Players conducted their media interviews with outlets like ESPN and the Golf Channel with Dasani bottles nearby or in the shot,” recalls Kmiec, who is already busy seeking sponsors for next September’s tournament.

Corporate sponsorship opportunities aren’t limited to professional sports franchises. With nationally recognized NCAA Division 1 programs in football and basketball, the University of Pittsburgh is turning sports marketing into big business. One major advantage is that the Pitt Panthers play football at Heinz Field and basketball at the Petersen Events Center, two world-​class facilities that attract sponsors.

We try to sell football and basketball together to sponsors because it gives us longevity in our product,” says Rex Hough, vice president of Panthers Sports Properties. “But our goal is to build relationships with our clients.”

After meeting with potential sponsors to determine their needs, Hough says, “we could get into a $1 million commitment or a $5,000 commitment,” depending on whether a company wants a complete package, including luxury suites, or just a few options.

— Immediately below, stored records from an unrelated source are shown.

InGaZnO₄ with an amorphous structure, Zn atom (bonded to 4 O; 3.41 Å from the defect) at interstitial H (charge -1; as a hydroxyl; nearest metals Zn at 2.4 Å, Ga at 2.7 Å, In at 2.8 Å, In at 2.9 Å and Zn at 3.3 Å) by DFT (r2SCAN) (remark: such values missed their lab check; a learned potential made the glass; metals trap two of the electrons, and in HSE06 such forms are almost never as stable as charge +1; includes a lasting rearrangement of the glass) -> ⁶⁷Zn C_Q -15.2 MHz, electric-field-gradient (EFG) asymmetry η 0.41
bare Ru(0001) as against amorphous Al₂O₃ with 7.2 × 10¹⁴ OH/cm², initial uptake of (2,4-dimethylpentadienyl)(ethylcyclopentadienyl)ruthenium with no inhibitor, P_prec = 10 Pa by transition-state theory on r²SCAN+rVV10 (no better than guessing on published processes) (remark: this method missed its lab check on sticking probabilities; first steps on ideal surfaces, not a film's selectivity; one patch of a glass that a learned potential made; the slab has a lower form; this approach missed its lab check on selectivity; uptake on Ru(0001) may be too high) -> log10[uptake rate on Ru(0001) / uptake rate on Al₂O₃] at 150 °C 8.3, log10[uptake rate on Ru(0001) / uptake rate on Al₂O₃] at 250 °C 7.9, log10[uptake rate on Ru(0001) / uptake rate on Al₂O₃] at 350 °C 7.7
Cl-doped amorphous In-Ga-O (one Cl_O, In:Ga = 1:1), O site with Ga–O = 2.02 Å and In–O = 2.09, 2.17, 2.33 Å before defect formation by HISS (remark: a learned potential made the glass; not checked against measurements; one site in one model; the ion has left its site, so it's more like an interstitial near a neutral vacancy) -> transition level ε(1+/1-) measured down from the CBM 0.24 eV
gas-phase dissociative ionization e⁻ + SbHMe2 → SbMe2⁺ + H + 2 e⁻ by PBE0-D3(BJ)//ωB97X-D3(BJ) (remark: not checked against measurements) -> 0 K thermochemical threshold energy 10.23 eV
amorphous multicomponent oxide with In, Ga and Zn cations in a mole ratio of 4:1:1, O atom (bonded to 3 In and 1 Zn at 2.08 to 2.22 Å), melt-quench model no. 3, without defects by DFT (r2SCAN) (remark: such values missed their lab check; a learned potential made the glass) -> NQCC C_Q for ¹⁷O -2.66 MHz, electric-field-gradient (EFG) asymmetry η 0.26
ZnF* + H* → Zn* + HF* on the Ir(111) surface by rev-vdW-DF2 (remark: this method missed its lab check; the saddle is only one stage's, and another may be higher; DFT didn't follow the whole path; the top lies below the separated reactants or products) -> barrier height from the separately adsorbed reactants 0.76 eV
polar orthorhombic (Pca21) ZrO2 with Y on 6.25% of the cation sites and compensating vacancies on 1.56% of the O sites, clamped to the polar phase's (111) plane at -1% biaxial strain, in its own lowest orientation, one quasi-random Zr30Y2O63 cell by DFT-PBEsol (remark: not checked against measurements) -> shortest pseudocubic lattice parameter 5.058 Å, intermediate axis length of the pseudocubic unit cell 5.084 Å, longest pseudocubic axis 5.239 Å
bare Cu(111), C atom (bonded to 3 H and N; one of 3 alike) of intact adsorbed NMe3, coverage 1.14 per nm² by PBEsol ΔSCF on r²SCAN+rVV10 geometries (remark: not checked against measurements) -> core-level C 1s binding-energy shift (relative to C bonded to 3 H and N in gaseous NMe3, after adding the adsorbate-free surface's work function) -0.78 eV
Ta(NtBu)(NEt2)3 adsorbed on hydroxylated monoclinic HfO2(-111), with 2.3 terminal OH, 2.3 bridging OH and 2.3 H2O per nm², coverage 0.57 per nm², intact by rev-vdW-DF2//r²SCAN+rVV10 (remark: not checked against measurements) -> adsorption energy, defined as E(adsorbate/surface) − E(surface) − E(free adsorbate) -1.10 eV
the gas-phase reaction InMe(NH2)2 → In(NH2)2 + Me by ωB97M-V//PBE0-D3(BJ) (remark: not checked against measurements) -> bond dissociation enthalpy (BDE) at 298 K 273.1 kJ/mol, free energy change ΔG for the reaction at 298 K, 1 bar 230 kJ/mol, free energy change ΔG for the reaction at 500 K, 1 bar 199 kJ/mol, free energy change ΔG for the reaction at 700 K, 1 bar 169 kJ/mol
Ar + Sb system (two neutral atoms in free space), lowest electronic state found, classical scattering, repulsive part of the potential, vs. center-of-mass energy by scalar-relativistic PBE0 (remark: not checked against measurements) -> cross section for momentum transfer at an energy of 100 eV 4.70 Å², cross section for momentum transfer at an energy of 300 eV 2.75 Å², cross section for momentum transfer at an energy of 1000 eV 1.40 Å², cross section for momentum transfer at an energy of 3000 eV 0.681 Å²
the product complex of the gas-phase ligand exchange Rh(hfac)(CO)2 + AlH3 → RhH(CO)2 + AlH2(hfac), singlet; hfac: hexafluoroacetylacetonate by ωB97X-D3(BJ) -> Rh-O bond length (bond that breaks during the reaction) 3.34 Å, Mayer bond order for the rhodium–oxygen bond that undergoes cleavage in the reaction 0.00, Al-H bond length (bond that breaks during the reaction) 1.94 Å, Mayer bond order for the aluminum–hydrogen bond that undergoes cleavage in the reaction 0.31, Rh–H distance (bond formed in the reaction) 1.64 Å, Rh-H MBO (bond formed on reaction) 0.61
the gas-phase reaction GeH2(C2H4) → GeH2 + C2H4 by a collision-limit estimate on ωB97M(2)//PBE0-D3(BJ) (remark: not checked against measurements) -> common logarithm of an upper bound on the high-pressure-limit rate constant in s⁻¹ at 200 °C 9.2, common logarithm of an upper bound on the high-pressure-limit rate constant in s⁻¹ at 300 °C 10.5, common logarithm of an upper bound on the high-pressure-limit rate constant in s⁻¹ at 400 °C 11.4
pristine TiN(100) against an amorphous HfO₂ surface carrying 6.7 OH groups per nm², initial uptake of MoO2Cl2 after the inhibitor pyridine (100 Pa; a full layer wherever it stays), P_prec = 10 Pa by transition-state theory on rev-vdW-DF2//r²SCAN+rVV10 (no better than guessing on published processes) (remark: this method missed its lab check on sticking probabilities; first steps on ideal surfaces, not a film's selectivity; one patch of a glass that a learned potential made; this approach missed its lab check on selectivity; uptake on TiN(100) is rough) -> log₁₀ of the uptake selectivity ratio, TiN(100) over HfO₂, at 550 °C 0.4
tetragonal polymorph of HfO₂ (P42/nmc) with cerium replacing 25% of the host cations, fully relaxed, single Hf₂₄Ce₈O₆₄ SQS by r²SCAN+rVV10 (remark: the tetragonal cell is distorted, and is tetragonal only on average) -> Ce effective coordination number 7.6, mean bond length at Ce sites 2.311 Å, Hf effective coordination number 6.4, mean bond length at Hf sites 2.134 Å, O effective coordination number 3.3, mean bond length at O sites 2.172 Å
the gas-phase dissociative electron attachment e⁻ + InMe3(py) → InMe2(py)⁻ (as loosely held pieces) + CH3, py: pyridine by ωB97M-V//ωB97X-D3(BJ) (remark: not checked against measurements) -> 0 K thermochemical threshold energy 1.93 eV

DFT results

We ran Meep, on r²SCAN on Ca2Pt6Si (P63/mmc) and found that its wire-grid extinction ratio at 365 nm is 25.6 dB and its wire-grid transmittance at 365 nm is 66 %.
We ran Meep, on r²SCAN on HfTi₄N₄ (I4/m) (gap: HSE06, wavelength: 365, period: 40, width: 12, height: 150) and found that its wire-grid extinction ratio at 365 nm is 17.9 dB and its wire-grid transmittance at 365 nm is 72 %.
When SrNi₄O₈ (C2/m) is calculated with Meep, on r²SCAN+U with the gap of HSE06, the wire-grid extinction ratio at 365 nm is 3.2 dB and the wire-grid transmittance at 365 nm is 91 %.
We ran Meep, on r²SCAN on HoFe2Al (P63/mmc) and found that its wire-grid extinction ratio at 365 nm is 23.2 dB and its wire-grid transmittance at 365 nm is 65 %.
We ran Meep, on PBEsol on Sc₃Sb₂Se (Immm) (gap: HSE06, wavelength: 365, period: 100, width: 30, height: 150) and found that its wire-grid extinction ratio at 365 nm is 27.8 dB and its wire-grid transmittance at 365 nm is 65 %.
We ran Meep, on r²SCAN+rVV10 on Sc₃AsTe₂ (R3̄m) and found that its wire-grid extinction ratio at 365 nm is 21.2 dB and its wire-grid transmittance at 365 nm is 68 %.
We ran Meep, on r²SCAN+rVV10 with the gap of HSE06 on ScMgSbTe (P6₃mc) and found that its wire-grid extinction ratio at 365 nm is 42.6 dB and its wire-grid transmittance at 365 nm is 59 %.
When Hf₄C₃O (Cmmm) is calculated with Meep, on r²SCAN, the wire-grid extinction ratio at 365 nm is 18.8 dB and the wire-grid transmittance at 365 nm is 67 %.
When Pt2CuAl (P4/mmm) is calculated with Meep, on r²SCAN, the wire-grid extinction ratio at 365 nm is 25.7 dB and the wire-grid transmittance at 365 nm is 66 %.
We ran Meep, on r²SCAN on Cu (Fm3̄m) and found that its wire-grid extinction ratio at 365 nm is 18.3 dB and its wire-grid transmittance at 365 nm is 63 %.
When ilmenite-type MnSnO₃ is calculated with Meep, on r²SCAN with the gap of HSE06, the wire-grid extinction ratio at 365 nm is 0.7 dB and the wire-grid transmittance at 365 nm is 94 %.
When Ca₂InGe₂ (P4/mbm) (gap: HSE06, wavelength: 365, period: 100, width: 30, height: 150) is calculated with Meep, on PBEsol, the wire-grid extinction ratio at 365 nm is 27.6 dB and the wire-grid transmittance at 365 nm is 67 %.
When GdBi₄O₈ (Cm) is calculated with Meep, on r²SCAN, the wire-grid extinction ratio at 365 nm is 5.8 dB and the wire-grid transmittance at 365 nm is 86 %.
When VSe (P6₃/mmc) is calculated with Meep, on r²SCAN with the gap of HSE06, the wire-grid extinction ratio at 365 nm is 20.2 dB and the wire-grid transmittance at 365 nm is 69 %.
When Zr₂P₃S (P4mm) is calculated with Meep, on r²SCAN+rVV10, the wire-grid extinction ratio at 365 nm is 33.8 dB and the wire-grid transmittance at 365 nm is 64 %.
We ran Meep, on r²SCAN on SrBiMn₂O₆ (I4mm) and found that its wire-grid extinction ratio at 365 nm is 4.9 dB and its wire-grid transmittance at 365 nm is 88 %.
We ran Meep, on r²SCAN+rVV10 with the gap of HSE06 on ordered In₀.₇₅Al₀.₂₅As (P4̄3m) and found that its wire-grid extinction ratio at 365 nm is 23.9 dB and its wire-grid transmittance at 365 nm is 68 %.
We ran Meep, on r²SCAN on Gd₂RhAl₆Si₄ (R3̄m) and found that its wire-grid extinction ratio at 365 nm is 31.7 dB and its wire-grid transmittance at 365 nm is 65 %.
We ran Meep, on r²SCAN on Y₂Os₃B₅ (C2) and found that its wire-grid extinction ratio at 365 nm is 32.2 dB and its wire-grid transmittance at 365 nm is 64 %.
When Y₄Ni₂InSi₄ (C2/m) is calculated with Meep, on r²SCAN, the wire-grid extinction ratio at 365 nm is 30.5 dB and the wire-grid transmittance at 365 nm is 65 %.
When SrZnSb2 (Pnma) is calculated with Meep, on r²SCAN, the wire-grid extinction ratio at 365 nm is 35.3 dB and the wire-grid transmittance at 365 nm is 64 %.
We ran Meep, on r²SCAN on Dy2Tl (Pmmn) and found that its wire-grid extinction ratio at 365 nm is 27.8 dB and its wire-grid transmittance at 365 nm is 65 %.
When ZrGe₂ (Cmcm) is calculated with Meep, on r²SCAN, the wire-grid extinction ratio at 365 nm is 38.1 dB and the wire-grid transmittance at 365 nm is 64 %.
We ran Meep, on r²SCAN on AgSn₂Te₃ (Immm) and found that its wire-grid extinction ratio at 365 nm is 29.3 dB and its wire-grid transmittance at 365 nm is 73 %.
We ran Meep, on r²SCAN on Si₃C (P4̄m2) and found that its wire-grid extinction ratio at 365 nm is 23.8 dB and its wire-grid transmittance at 365 nm is 60 %.
When YPt₄Ag (F4̄3m) is calculated with Meep, on r²SCAN+rVV10, the wire-grid extinction ratio at 365 nm is 24.6 dB and the wire-grid transmittance at 365 nm is 66 %.
We ran Meep, on r²SCAN on Cr2TiTe4 (C2/m) and found that its wire-grid extinction ratio at 365 nm is 24.4 dB and its wire-grid transmittance at 365 nm is 66 %.
When La₂SnSe (I4₁/amd) is calculated with Meep, on r²SCAN, the wire-grid extinction ratio at 365 nm is 18.8 dB and the wire-grid transmittance at 365 nm is 66 %.
When AcHf₂N₃ (P3̄m1) is calculated with Meep, on r²SCAN, the wire-grid extinction ratio at 365 nm is 10.3 dB and the wire-grid transmittance at 365 nm is 75 %.
When Ca₂Au₆Si (Fm3̄m) is calculated with Meep, on r²SCAN, the wire-grid extinction ratio at 365 nm is 13.1 dB and the wire-grid transmittance at 365 nm is 57 %.
We ran Meep, on r²SCAN on Tl2Mn2O7 (Fd-3m) and found that its wire-grid extinction ratio at 365 nm is 34.6 dB and its wire-grid transmittance at 365 nm is 64 %.
When K₂Mg₆Pb₃ (P6̄2m) is calculated with Meep, on r²SCAN, the wire-grid extinction ratio at 365 nm is 25.3 dB and the wire-grid transmittance at 365 nm is 68 %.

Suites at the Petersen Events Center range from a low of $37,500 to a high of $80,000 per season.

Marketing experts agree there is one potential pitfall to becoming closely identified with sports teams, and it all comes back to image.

Problems on the field, like steroids or drugs, can affect the corporate brand,” concludes Clark, of Robert Morris University.

But that problem apparently hasn’t deterred companies from investing in sports sponsorships. Estimated spending on sports sponsorships in the United States was projected to reach $7.69 billion in 2004.